25–29 May 2026
Chulalongkorn University
Asia/Bangkok timezone

Real-Time I/O Traffic Shaping in EOS

28 May 2026, 14:03
18m
Chulalongkorn University

Chulalongkorn University

Oral Presentation Track 1 - Data and metadata organization, management and access Track 1 - Data and metadata organization, management and access

Speaker

Gianmaria Del Monte (CERN)

Description

As the scale and complexity of high-energy physics computing grows, storage systems are being pushed to serve radically diverse workloads at once, often with significant performance consequences. To ensure EOS can meet these evolving demands, we introduce a real-time I/O traffic-shaping framework that monitors ongoing I/O patterns and dynamically adjusts and balance read/write flows to maintain stable, efficient throughput, ensuring critical workflows continue to be served reliably even under heavy contention.

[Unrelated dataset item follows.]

0.1674, 0.9013, 0.2263], ["Hf", 0.9277, 0.7984, 0.7664], ["Hf", 0.8086, 0.2586, 0.6961], ["O", 0.5569, 0.2951, 0.2915], ["Si", 0.6093, 0.1957, 0.2712], ["Si", 0.2111, 0.7581, 0.36], ["O", 0.2811, 0.3432, 0.4644], ["O", 0.8703, 0.9097, 0.5754], ["O", 0.9936, 0.4603, 0.7003], ["O", 0.8562, 0.9027, 0.7369], ["Si", 0.6412, 0.6333, 0.4746], ["O", 0.208, 0.5369, 0.2908], ["Si", 0.9262, 0.7145, 0.4428], ["O", 0.9098, 0.1679, 0.5678], ["O", 0.9014, 0.1521, 0.2819], ["O", 0.5818, 0.9287, 0.3949], ["O", 0.6879, 0.8904, 0.6667], ["Hf", 0.2155, 0.0266, 0.6198], ["O", 0.2068, 0.903, 0.555], ["O", 0.7713, 0.6233, 0.7793], ["Si", 0.8011, 0.7434, 0.5766], ["H", 0.7094, 0.9045, 0.2835], ["H", 0.1006, 0.9299, 0.2293], ["H", 0.3643, 0.7922, 0.202], ["H", 0.992, 0.0523, 0.2072], ["H", 0.0939, 0.0808, 0.8975], ["H", 0.328, 0.1634, 0.8277], ["H", 0.102, 0.6057, 0.9137], ["H", 0.271, 0.8413, 0.8511]]}, "structure_after_r2scan": {"lattice_angstrom": [[11.424, 0.0, 0.0], [-5.712, 9.894, 0.0], [0.0, 0.0, 27.535]], "sites_fractional": [["W", 0.2013, 0.6891, 0.0654], ["Se", 0.869, 0.357, 0.0048], ["Se", 0.869, 0.3573, 0.1263], ["W", 0.3693, 0.0252, 0.0655], ["Se", 0.0354, 0.6901, 0.0047], ["Se", 0.0355, 0.6901, 0.1263], ["W", 0.2026, 0.1905, 0.0653], ["Se", 0.869, 0.8567, 0.005], ["Se", 0.869, 0.8565, 0.1261], ["W", 0.3691, 0.5237, 0.0659], ["Se", 0.0353, 0.1902, 0.0049], ["Se", 0.0355, 0.1903, 0.126], ["W", 0.5366, 0.8569, 0.0653], ["Se", 0.2029, 0.523, 0.0052], ["Se", 0.2021, 0.5236, 0.1266], ["W", 0.5356, 0.3571, 0.0657], ["Se", 0.203, 0.0236, 0.0052], ["Se", 0.2026, 0.0251, 0.126], ["W", 0.7018, 0.69, 0.0657], ["Se", 0.3691, 0.3573, 0.0049], ["Se", 0.3687, 0.3567, 0.1265], ["W", 0.8683, 0.0233, 0.0655], ["Se", 0.5354, 0.6898, 0.0049], ["Se", 0.5356, 0.6905, 0.1266], ["W", 0.7024, 0.1904, 0.0657], ["Se", 0.3689, 0.8571, 0.005], ["Se", 0.3691, 0.8576, 0.1247], ["W", 0.8689, 0.5236, 0.0655], ["Se", 0.5359, 0.1908, 0.0049], ["Se", 0.5361, 0.1911, 0.1265], ["W", 0.0363, 0.8572, 0.0656], ["Se", 0.702, 0.5236, 0.005], ["Se", 0.7022, 0.5235, 0.1263], ["W", 0.0355, 0.3573, 0.0656], ["Se", 0.7023, 0.0238, 0.0048], ["Se", 0.7022, 0.0236, 0.1264], ["O", 0.7791, 0.2931, 0.5285], ["Hf", 0.1632, 0.5378, 0.8293], ["Si", 0.0251, 0.1201, 0.2842], ["O", 0.0285, 0.36, 0.4778], ["Si", 0.0587, 0.7556, 0.54], ["Hf", 0.876, 0.3811, 0.4664], ["Hf", 0.407, 0.9981, 0.5171], ["Si", 0.1781, 0.2646, 0.6832], ["Hf", 0.4205, 0.6992, 0.2894], ["Si", 0.2957, 0.413, 0.7752], ["O", 0.5584, 0.4528, 0.688], ["O", 0.2019, 0.46, 0.5503], ["O", 0.6774, 0.1567, 0.3207], ["O", 0.3359, 0.8038, 0.3254], ["O", 0.4955, 0.2532, 0.7723], ["O", 0.3358, 0.7749, 0.2368], ["O", 0.4616, 0.894, 0.6583], ["O", 0.7298, 0.9622, 0.5122], ["Si", 0.8751, 0.0244, 0.5386], ["O", 0.7903, 0.2465, 0.4169], ["O", 0.4141, 0.13, 0.5852], ["O", 0.0123, 0.5363, 0.7913], ["O", 0.7984, 0.1011, 0.7258], ["O", 0.529, 0.9849, 0.5659], ["Hf", 0.186, 0.5135, 0.6799], ["O", 0.5338, 0.6972, 0.4693], ["O", 0.7442, 0.2152, 0.6231], ["O", 0.4787, 0.0567, 0.2491], ["O", 0.6789, 0.6794, 0.5326], ["O", 0.0191, 0.7851, 0.4877], ["O", 0.3888, 0.3297, 0.3582], ["O", 0.7035, 0.6625, 0.6234], ["O", 0.0581, 0.3009, 0.6814], ["O", 0.0076, 0.8777, 0.828], ["Hf", 0.6117, 0.1095, 0.3999], ["Hf", 0.285, 0.4113, 0.321], ["Hf", 0.2954, 0.9159, 0.2719], ["O", 0.9222, 0.7124, 0.5725], ["O", 0.6026, 0.1664, 0.6976], ["O", 0.0841, 0.5943, 0.3615], ["O", 0.2458, 0.0973, 0.4196], ["O", 0.2346, 0.2784, 0.7397], ["Si", 0.9336, 0.5208, 0.7417], ["O", 0.4241, 0.534, 0.2755], ["Hf", 0.1264, 0.9795, 0.3692], ["Si", 0.153, 0.9612, 0.8533], ["O", 0.5142, 0.7317, 0.5968], ["O", 0.7735, 0.7066, 0.4465], ["O", 0.4179, 0.2098, 0.5038], ["O", 0.0893, 0.6297, 0.5388], ["O", 0.1512, 0.9032, 0.7405], ["O", 0.3532, 0.0639, 0.6699], ["O", 0.1468, 0.1218, 0.6616], ["Hf", 0.5246, 0.0784, 0.6347], ["O", 0.1489, 0.8379, 0.3303], ["Si", 0.4375, 0.2281, 0.3361], ["O", 0.1236, 0.3772, 0.3642], ["O", 0.265, 0.075, 0.813], ["Si", 0.1222, 0.5306, 0.5724], ["O", 0.4556, 0.4771, 0.7817], ["Si", 0.3908, 0.25, 0.5575], ["O", 0.8882, 0.5532, 0.4448], ["O", 0.511, 0.213, 0.3848], ["O", 0.9747, 0.4104, 0.5925], ["Hf", 0.5063, 0.5262, 0.6355], ["O", 0.2621, 0.5276, 0.75], ["O", 0.5531, 0.4713, 0.4616], ["O", 0.118, 0.8379, 0.648], ["Hf", 0.4017, 0.7695, 0.7535], ["O", 0.9947, 0.015, 0.2386], ["O", 0.402, 0.8219, 0.495], ["O", 0.6042, 0.8424, 0.2819], ["O", 0.9273, 0.3832, 0.3122], ["O", 0.3971, 0.6281, 0.364], ["Hf", 0.3683, 0.0766, 0.7448], ["O", 0.2306, 0.1879, 0.5668], ["Hf", 0.5517, 0.821, 0.5309], ["O", 0.7753, 0.4028, 0.7401], ["Si", 0.0811, 0.469, 0.333], ["O", 0.0029, 0.087, 0.5035], ["Si", 0.5265, 0.7985, 0.6503], ["O", 0.3224, 0.7135, 0.8187], ["Si", 0.7344, 0.9373, 0.7232], ["O", 0.9712, 0.6722, 0.7198], ["O", 0.1086, 0.5401, 0.8946], ["O", 0.2104, 0.39, 0.8249], ["O", 0.2681, 0.7885, 0.4139], ["O", 0.1694, 0.2548, 0.2788], ["O", 0.7459, 0.254, 0.2431], ["O", 0.3119, 0.082, 0.3201], ["O", 0.4398, 0.6638, 0.6835], ["O", 0.414, 0.9452, 0.7624], ["O", 0.0202, 0.0408, 0.333], ["O", 0.1524, 0.0536, 0.8976], ["O", 0.2945, 0.408, 0.6567], ["O", 0.4798, 0.3966, 0.5817], ["Hf", 0.4267, 0.7527, 0.4183], ["O", 0.9923, 0.8069, 0.3984], ["Hf", 0.133, 0.2883, 0.5099], ["O", 0.5274, 0.0812, 0.4639], ["Si", 0.8277, 0.2381, 0.2902], ["Hf", 0.6024, 0.4463, 0.7558], ["Si", 0.1305, 0.7875, 0.701], ["O", 0.219, 0.7135, 0.7105], ["O", 0.2038, 0.6129, 0.62], ["O", 0.2135, 0.8692, 0.8729], ["Hf", 0.3974, 0.2837, 0.4378], ["O", 0.6012, 0.8536, 0.7566], ["Si", 0.8473, 0.2681, 0.5755], ["O", 0.1604, 0.9038, 0.2284], ["Hf", 0.9241, 0.7979, 0.7658], ["Hf", 0.8008, 0.256, 0.6964], ["O", 0.5487, 0.2865, 0.2924], ["Si", 0.6012, 0.1871, 0.2717], ["Si", 0.2016, 0.7501, 0.3608], ["O", 0.2726, 0.3359, 0.4631], ["O", 0.8639, 0.9051, 0.5754], ["O", 0.9847, 0.459, 0.6986], ["O", 0.8512, 0.9016, 0.7369], ["Si", 0.6324, 0.6278, 0.4752], ["O", 0.1992, 0.5297, 0.2921], ["Si", 0.9166, 0.7074, 0.4426], ["O", 0.901, 0.1607, 0.5694], ["O", 0.8968, 0.1483, 0.2827], ["O", 0.5714, 0.9204, 0.3962], ["O", 0.6842, 0.8892, 0.6667], ["Hf", 0.209, 0.0243, 0.619], ["O", 0.1982, 0.8993, 0.5545], ["O", 0.768, 0.6224, 0.7785], ["Si", 0.7945, 0.7388, 0.5769], ["H", 0.7005, 0.8843, 0.2808], ["H", 0.0894, 0.9274, 0.2288], ["H", 0.3578, 0.7883, 0.2026], ["H", 0.9862, 0.0481, 0.2073], ["H", 0.0892, 0.0858, 0.8969], ["H", 0.3259, 0.1613, 0.8279], ["H", 0.099, 0.5986, 0.9173], ["H", 0.269, 0.8456, 0.8532]]}, "definitions": "The barrier for holes is the channel's valence edge less the insulator's, and that for electrons is the insulator's conduction edge less the channel's. By our own rule, the glass's valence edge passes over one filled level for every 20 anions, which in oxides usually puts it 0.2 to 0.7 eV under the highest, and with nitrogen can put it further. Its conduction edge passes over up to as many empty levels that are spread over fewer than ten atoms.", "run_times": ["r²SCAN and HSE06 on the channel in our DFT code, 2 runs (3 to 12 atoms): 24 to 45 s each on 16 vCPUs (AMD EPYC, Intel Xeon).", "melt, quench and vibrations of the glass with PET-MAD, 6 runs (108 atoms): 848 to 2,033 s each on 4 vCPUs (AMD EPYC, Intel Xeon).", "r²SCAN relaxation of the glass in our DFT code, 6 runs (108 atoms): 125 to 521 s each on 16 vCPUs (AMD EPYC, Intel Xeon).", "levels of the glass in our DFT code, once with HSE06 and twice with dielectric-dependent PBE0, 6 runs (108 atoms): 339 to 556 s each on 16 vCPUs (AMD EPYC).", "melt and quench of the film with PET-MAD, 16 runs (138 atoms): 853 to 2,186 s each on 4 vCPUs (AMD EPYC, Intel Xeon).", "relaxation of the sheet on the film with PET-MAD and D3, 16 runs (174 atoms): 344 to 822 s each on 4 vCPUs (AMD EPYC).", "r²SCAN+rVV10 relaxation of the stack in our DFT code, 16 runs (174 atoms): 112 to 174 s each on 16 vCPUs (AMD EPYC)."]}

The concept introduces a lightweight, distributed I/O monitoring layer that collects detailed metrics directly from each storage node. These local measurements are periodically aggregated by the MGM namespace service, where they are analysed to compute bandwidth usage, IOPS distribution, and emerging congestion patterns. From this global view, shaping parameters - such as rate limits per application or per user, and prioritization hints - can be dynamically computed and propagated back to the nodes

This architecture forms the basis for a closed loop in EOS: monitoring, aggregation, and shaping work together to regulate throughput, improve fairness, and protect interactive responsiveness under load. The implementation uses open standards and efficient serialization formats (e.g., Protocol Buffers) to enable easy communication and future integration with machine learning or policy-driven optimization frameworks.

Ultimately, the real-time I/O shaping framework aims to transform EOS from a reactive storage system into an adaptive, self-regulating storage service capable of maintaining performance and predictability across diverse and fluctuating workloads.